## PROVIDED PASSAGE

-.-.-

Supposedly, the world can be divided into two kinds of people — those who have been to Kashmir and those who haven’t, and I am proud to say that I have had the chance to cross over to the other side…
Day 1: Srinagar
I land and take a cab into the city. A boat ride through the serene Nageen Lake has been arranged to bring me to the beautiful houseboats where I am booked to stay. ‘Floating bazaars’ move alongside the boat, selling the most exquisite flower buds. Watching the sun set over the lake is an unparalleled experience — the backdrop of snow-capped mountains amid the silhouettes of the shikaras, with clouds reflected in the lake’s calm waters and lotus leaves with drops of water on them that look like tiny diamonds…I inhale the pure, unpolluted air. At a distance, gleaming lights emanate from the Hazratbal shrine.
One of the precious treasures of heritage, the houseboats are the finest way to experience Kashmir. Made of old seasoned pinewood from the British times, their maintenance is becoming increasingly difficult in recent times. It is somewhat of a dying industry today as the Kashmiri youth wants to take up different professions. The rooms are luxurious—with heating systems, geysers, electric blankets, et al., and the Wi-Fi connectivity surprises me with its speed!
A soothing cup of kehwa tea served in the traditional samovar (a charcoal-based vessel for boiling tea) greets me in the sit-out reception lounge. A traditional wazwan feast awaits me in the evening — seekh kebab, rista, gustaba, nadru yakhni (made of lotus stem), rajma, saffron rice, haak saag and paneer do pyaza. There’s also an assortment of delectable breads: sheermal, girda and lavasa. It’s overwhelming but irresistible all the same!
Day 2: Sonamarg
The next day, I’m on one of the most scenic drives along the Sindh River that joins the Jhelum and leads directly to Pakistan. The untouched beauty around me is marvellous: orchards with trees of apple, cherry, poplar, walnut, chinar, strawberry, willow (famous for making India’s finest cricket bats) and mulberry (whose leaves are fed to worms for their silk). Migratory birds from Siberia come here every year and settle down in the rice paddy fields for several months.

-.-.-

According to the Kashmir travel account, what material are the houseboats made of?

-.-.-

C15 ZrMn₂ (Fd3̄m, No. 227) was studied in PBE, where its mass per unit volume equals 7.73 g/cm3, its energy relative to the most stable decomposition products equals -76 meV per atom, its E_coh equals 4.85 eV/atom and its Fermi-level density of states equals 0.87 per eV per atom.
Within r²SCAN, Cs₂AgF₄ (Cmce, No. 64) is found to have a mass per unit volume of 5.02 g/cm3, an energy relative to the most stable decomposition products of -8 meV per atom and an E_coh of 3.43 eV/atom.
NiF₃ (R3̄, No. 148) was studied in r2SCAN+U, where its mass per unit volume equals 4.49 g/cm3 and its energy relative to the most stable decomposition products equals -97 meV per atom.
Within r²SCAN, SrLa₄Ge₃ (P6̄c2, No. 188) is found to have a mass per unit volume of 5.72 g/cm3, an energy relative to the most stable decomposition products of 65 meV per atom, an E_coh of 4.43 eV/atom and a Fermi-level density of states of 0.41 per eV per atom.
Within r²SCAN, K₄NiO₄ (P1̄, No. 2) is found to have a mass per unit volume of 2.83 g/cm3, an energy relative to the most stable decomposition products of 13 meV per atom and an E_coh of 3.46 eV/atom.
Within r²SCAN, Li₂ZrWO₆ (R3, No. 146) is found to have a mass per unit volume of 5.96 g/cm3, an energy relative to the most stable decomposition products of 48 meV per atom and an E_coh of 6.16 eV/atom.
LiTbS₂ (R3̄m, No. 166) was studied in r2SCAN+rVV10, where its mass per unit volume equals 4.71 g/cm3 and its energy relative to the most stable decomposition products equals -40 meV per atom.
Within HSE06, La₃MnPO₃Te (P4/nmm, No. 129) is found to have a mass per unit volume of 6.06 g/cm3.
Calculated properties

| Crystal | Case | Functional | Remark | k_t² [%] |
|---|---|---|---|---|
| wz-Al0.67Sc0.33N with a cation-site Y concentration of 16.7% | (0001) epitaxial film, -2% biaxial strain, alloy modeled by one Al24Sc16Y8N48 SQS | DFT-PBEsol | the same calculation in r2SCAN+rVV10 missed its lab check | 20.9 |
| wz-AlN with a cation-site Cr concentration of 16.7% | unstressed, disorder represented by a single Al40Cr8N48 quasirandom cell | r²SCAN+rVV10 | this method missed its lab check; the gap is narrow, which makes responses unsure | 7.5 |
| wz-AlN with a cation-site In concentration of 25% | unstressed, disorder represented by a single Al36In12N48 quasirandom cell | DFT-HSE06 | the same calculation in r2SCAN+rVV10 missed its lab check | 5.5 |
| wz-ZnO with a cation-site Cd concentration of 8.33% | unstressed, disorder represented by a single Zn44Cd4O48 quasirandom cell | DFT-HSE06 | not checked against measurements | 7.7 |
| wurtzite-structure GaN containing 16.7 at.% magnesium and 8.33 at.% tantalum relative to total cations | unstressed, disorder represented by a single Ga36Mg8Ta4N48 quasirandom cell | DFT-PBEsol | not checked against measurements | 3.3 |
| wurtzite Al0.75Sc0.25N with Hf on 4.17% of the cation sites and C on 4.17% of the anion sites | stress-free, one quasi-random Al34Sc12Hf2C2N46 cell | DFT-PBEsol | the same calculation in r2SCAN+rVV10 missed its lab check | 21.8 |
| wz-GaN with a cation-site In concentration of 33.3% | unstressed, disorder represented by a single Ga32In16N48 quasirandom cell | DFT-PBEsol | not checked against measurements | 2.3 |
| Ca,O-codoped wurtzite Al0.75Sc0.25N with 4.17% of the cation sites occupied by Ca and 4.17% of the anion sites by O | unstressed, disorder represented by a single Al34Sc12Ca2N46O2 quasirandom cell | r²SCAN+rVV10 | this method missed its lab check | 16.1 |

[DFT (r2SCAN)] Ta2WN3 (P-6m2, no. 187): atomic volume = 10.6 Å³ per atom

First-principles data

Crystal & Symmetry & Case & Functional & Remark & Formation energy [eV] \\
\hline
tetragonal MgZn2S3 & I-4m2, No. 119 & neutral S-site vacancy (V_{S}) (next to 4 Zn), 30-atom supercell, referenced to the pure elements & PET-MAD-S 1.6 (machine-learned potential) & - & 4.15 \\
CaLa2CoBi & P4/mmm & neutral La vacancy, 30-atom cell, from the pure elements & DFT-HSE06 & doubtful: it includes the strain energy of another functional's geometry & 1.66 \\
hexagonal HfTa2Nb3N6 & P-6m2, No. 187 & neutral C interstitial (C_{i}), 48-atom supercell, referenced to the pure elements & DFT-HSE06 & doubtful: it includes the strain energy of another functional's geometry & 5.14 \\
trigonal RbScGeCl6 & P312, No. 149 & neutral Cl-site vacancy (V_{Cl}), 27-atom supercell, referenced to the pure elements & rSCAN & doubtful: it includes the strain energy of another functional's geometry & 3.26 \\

-.-.-

## THE ANSWER
Old seasoned pinewood from the British times.